**SOURCE TEXT:**
--- START ---

If you are reading this piece, I assume that you have already made a bot. If you have not, click here to make one right now.

Creating a bot is not like creating an app or a website.

The design choices you have to make deal more with how the user feels when they read your bot’s messages than what a user sees when they look at a screen. Through this series, we hope to delve into what some of these design choices are to help you create better experiences for your users, increase the impact of your messaging and as a consequence — your conversion rates.

In this edition, we will delve into the important topic of message delays.

What are messaging delays?

A message delay is the amount of time in seconds that a bot will wait before displaying another message bubble.

For example, in the bot shown below I have put a 1 second delay before the first message, a 2 second delay before the second message, and a 3 second delay before the third message.


If you do not know how to add messaging delays in TARS bot builder be sure to check out our help doc on it first: http://help.hellotars.com/make/gambit-related/adding-delay-between-messages

Why you should add delays?

The primary reason why delays exist is so that users have enough time to read a message before another message is displayed. This derives from the fact that in a chat interface, every new message moves the previous message up. If the delays between messages are too short for the message size, user’s attention gets divided between multiple bubbles as she still hasn’t completely read the message from the previous bubble.

The bot below is a good example. Reach the second gambit and you will understand: https://convbot.hellotars.com/conv/SJGxz5/


Equally, delays should not be too long because the user will end up waiting unnecessary amounts of time waiting for messages to appear. Take the bot below for example. The messages are quite short and the delays far too long. A user would get irritated if not close out of the bot immediately : https://convbot.hellotars.com/conv/SJGxz5?_startgid=9


A second important reason message delays are important, is to convey personality. You could use several quick messages with short delays to indicate a sense of urgency like over here: https://convbot.hellotars.com/conv/SJGxz5/?_startgid=10


Or you could add a long delay between messages to pretend like the bot is doing something on the other end : https://convbot.hellotars.com/conv/SJGxz5/?_startgid=12


But even here, be cognizant of what the user has time to glean from each message.

How to decide delay length?

The natural question that arises from this is how do you decide what a good message delay is. There is no one way to decide but there are things you can do to get as close as possible to a perfect delay.

First and foremost accept that your delays will not be perfect for everyone. Everyone reads at different speeds, so it is impossible to have the perfect delay for every single user.

Second, think of a standard formula to apply initially. I found a good one proposed by Levi in the TARS community section (*cough* you should check it out *cough*):


Third, and finally, test, test test.

A formula like the one above is a good base to start from but it can only take you so far. Some short sentences might have complicated words and take a long time to read while some long sentences might have easy words that take a short time to read. As such once you have applied your formula and finished building your flow, test your bot again and again till you are satisfied with the speed. Then try and give the bot to someone else, preferably with a different reading speed to try out. If they are fine with the speed too, then you have probably hit the sweet spot.

Even Levi agrees:


When it comes to messaging delays, testing is king.

--- END ---

**PROBLEM TO SOLVE:** According to the piece on message delays in bots, what is the primary reason why delays exist?

**ENTRIES SUPPLIED:**
--- START ---

First-principles data

We ran HSE06 hybrid DFT on Cs2ZnZrSe4 (Fddd, orthorhombic) and found that its calculated band gap E_g is 3.45 eV.
When the hydrogen interstitial (H(i)) in Mo2SiTeSe3S2 (P21/c, monoclinic) is calculated with r2SCAN+rVV10, against HSE06's band edges, the depth of the donor charge transition level from the CBM is 0.80 eV, the defect acceptor level above the valence band edge is 0.30 eV, the depth of the defect's deepest level from the nearer band edge is 0.30 eV and the ΔE_form(H_i, q = +1) at the VBM is 1.32 eV.
When the (001) surface of Sr2BiInS5 (Cmc21) is calculated with r2SCAN+rVV10 (remark: perhaps lowered by a distortion), the γ_surf is 0.74 J/m².
We ran r2SCAN meta-GGA on CaLaCuGaO5 (Cm, monoclinic) and found that its crystal density is 5.56 g/cc, its ΔE vs. competing phases is 42 meV atom⁻¹ and its cohesive energy is 5.50 eV atom⁻¹.
When LiAgMgZn3Al2O8 (P1) is calculated with derived from HSE06, and from the study of doping limits (r2SCAN, against HSE06's band edges), the width of the Fermi-level window between the doping limits is 0.30 eV.
When PaVO5 (Pbcm) is calculated with DFT (PBEsol), the K_0 is 154 GPa.
We ran HSE06 hybrid DFT on BaSrAlTaO6 (F-43m, cubic) and found that its calculated E_g^dir is 5.20 eV and its calculated E_gap with SO coupling is 5.10 eV.
We ran r2SCAN+D4 on the (012) surface plane of H2BPO5 (P1, triclinic) and found that its γ_surf is 0.64 J/m².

--- END ---

**EXERCISE SOLUTION:** So that users have enough time to read a message before another message is displayed.